Have You Fled to Bonds for Safety? Be Warned.

Bonds funds are being purchased at a blistering pace for the last several years.  The ups and downs of our stock funds have left us gun-shy about the use of stocks in helping us create the wealth we need for the future.  The purchase of bonds to counteract volatile stocks in combination with our nation’s and the world’s economic policies are setting up the next bubble that will pop in the future.  Bonds.

Bonds are tricky because they lure us into a false sense of security.  They’re always safe, right?  You can count on them to produce a steady return of interest payments.  Or said another way, they provide a consistent positive return, right?  This is true if you own individual bonds and hold them to maturity–assuming they are quality bonds and the bond issuer is financially solid.  With a bond fund however, you own a portfolio of bonds and those bonds’ values fluctuate with the bond market.  Since it’s the value of your account that tends to matter the most, when the value of those bond funds starts to drop, will you wish you had a smaller allocation percentage in bond funds.
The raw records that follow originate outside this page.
Output of a DFT surrogate for possibly hypothetical materials.

compound; functional; remark; Ec(second layer) - Ec(first layer) [eV]
InxAl1−xAs (x = 0.25)/zinc selenide heterojunction, coherently strained to (001)-oriented GaAs; ML-HSE06 + SOC; this method failed a lab check; -0.17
Estimates, from a fitted model

For each compound: ML-estimated average atomic volume [Å³ per atom]; ML-estimated Young's modulus E [GPa]; ML-estimated bulk modulus [GPa]; ML-estimated shear modulus [GPa]; ML-estimated indentation hardness [GPa]
CsBa2Ni2Br9: 31.7 22.2 18 8 0.95
BaCd2Se5 (space group P2_12_12): 28.4 40.2 35 15 1.59
SrH2Br2O7: 13.74 43.6 32 17 1.88
Tm5Rh0.15Sb2.85: 26.4 97 72 38 3.35
RbTaH2Re2O9: 12.85 107 79 42 6.5
Ba2CuGe2O6Br2: 19.00 61 52 23 4.14
CdCuH4: 10.01 50.0 35 19 2.13
MgInRh2: 15.53 181 150 71 4.62
Rb3Li3PdBr8: 29.7 18.5 15 7.1 0.71
CsLa2HI8: 42.3 16.5 13 6.4 0.73
HSnClO: 17.74 26.1 21 10 1.15
H5Pd0.7Pt0.3C4SO3N3: 12.01 19.7 14 7.8 1.69
Ca6In10S21 (space group C2/m): 23.4 62 55 24 2.08
SrTi2Mn2O7: 11.50 203 160 80 8.3
Pd(IrF6)2: 13.97 31.2 22 12 2.78
LuNi4Mg: 14.01 167 140 62 6.3
CaSc2Ag2P4O15: 12.85 108 90 42 6.2
Ca9Mn4As9 (space group Pbam): 24.1 80 49 33 3.81
Y2Hg4Bi12Rh3: 26.9 47.3 55 17 1.70
BrMoO: 19.27 64 36 26 4.35
Er2Ta3Si4: 17.41 233 150 90 10.8
La11Y12Ge16: 26.9 97 66 38 3.67
Dy2CO5: 12.09 149 130 59 6.3
Ho5Sn2Sb2: 27.1 93 66 36 3.16
Rb2IrBr6: 31.5 15.7 14 6.1 0.82
KSi1.8Sn0.2P3 (space group C2/c): 23.0 59 42 24 4.95
MnAs7CdPO7: 18.77 55 50 22 3.80
Li3VS3O (space group Cmc2_1): 17.73 35.9 30 14 2.08
GeH6I3N3O (space group P21/c): 17.73 15.6 13 6.2 0.98
ErHfCo: 20.2 81 90 30 4.25
K3H4PbClO2: 18.29 24.0 18 9 1.18
TlSbC4S4N4: 20.2 17.5 12 7.1 1.14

single-layer Bi2Te3 in contact with Cd (10-10) by ML-r2SCAN+rVV10 with HSE06 band edges (remark: this method failed a lab check) → ΦBn -0.74 eV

Bond values are influenced by things like inflation and rising interest rates and the quality of the issuer.  Inflation eats away at your return.  If you’re getting 4% interest on your bond and the inflation rate rises to 5%, your value will drop.  If interest rates rise, the value of your bonds decreases.  Who wants your 4% bond if new bonds offer 5%?  What happens if people question the financial stability of the bond’s issuer?  Two things; the added risk due to the issuer’s financial problems decreases the bond’s value and people jump ship so the value of the bond drops.

Given the examples above, what do you believe are the chances of inflation and interest rates rising in the future?  What about the financial stability of the governments or corporations who issue bonds?

What is a person to do? 

If you still contribute to your funds on a regular basis–as a 401k at work.  You should be fine over the long haul.  Regular contributions take advantage of a strategy known as ‘dollar cost averaging’ or ‘averaging down.’  This strategy works by buying more shares of funds as the price of the funds drop.  You know, buy low.  Buying low lowers your average share cost which enhances your account value as the bond market values return.  If you average down, market downward swings are your friend provided you have a time line that allows the market to return before you need the money in retirement.

If you are close to or in retirement.  Consider the need to minimize the potential losses by diversifying your portfolio.  Ask yourself, if your bond funds go down in value can you afford to the take the hit in your account value?  If the answer to this question makes you nervous, you might want to talk to your advisor about alternatives to your bond funds to spread the risks.  Maybe it’s just a matter of diversifying the types of bond funds you own.  Not all bonds funds react the same to the factors listed above.  There are other vehicles besides stocks and bonds that could help cushion the impact of a negative bond environment.

MOAA does not sell investment products and we do not provide financial planning from our staff.  We act as financial counselors and educators helping people become savvy consumers.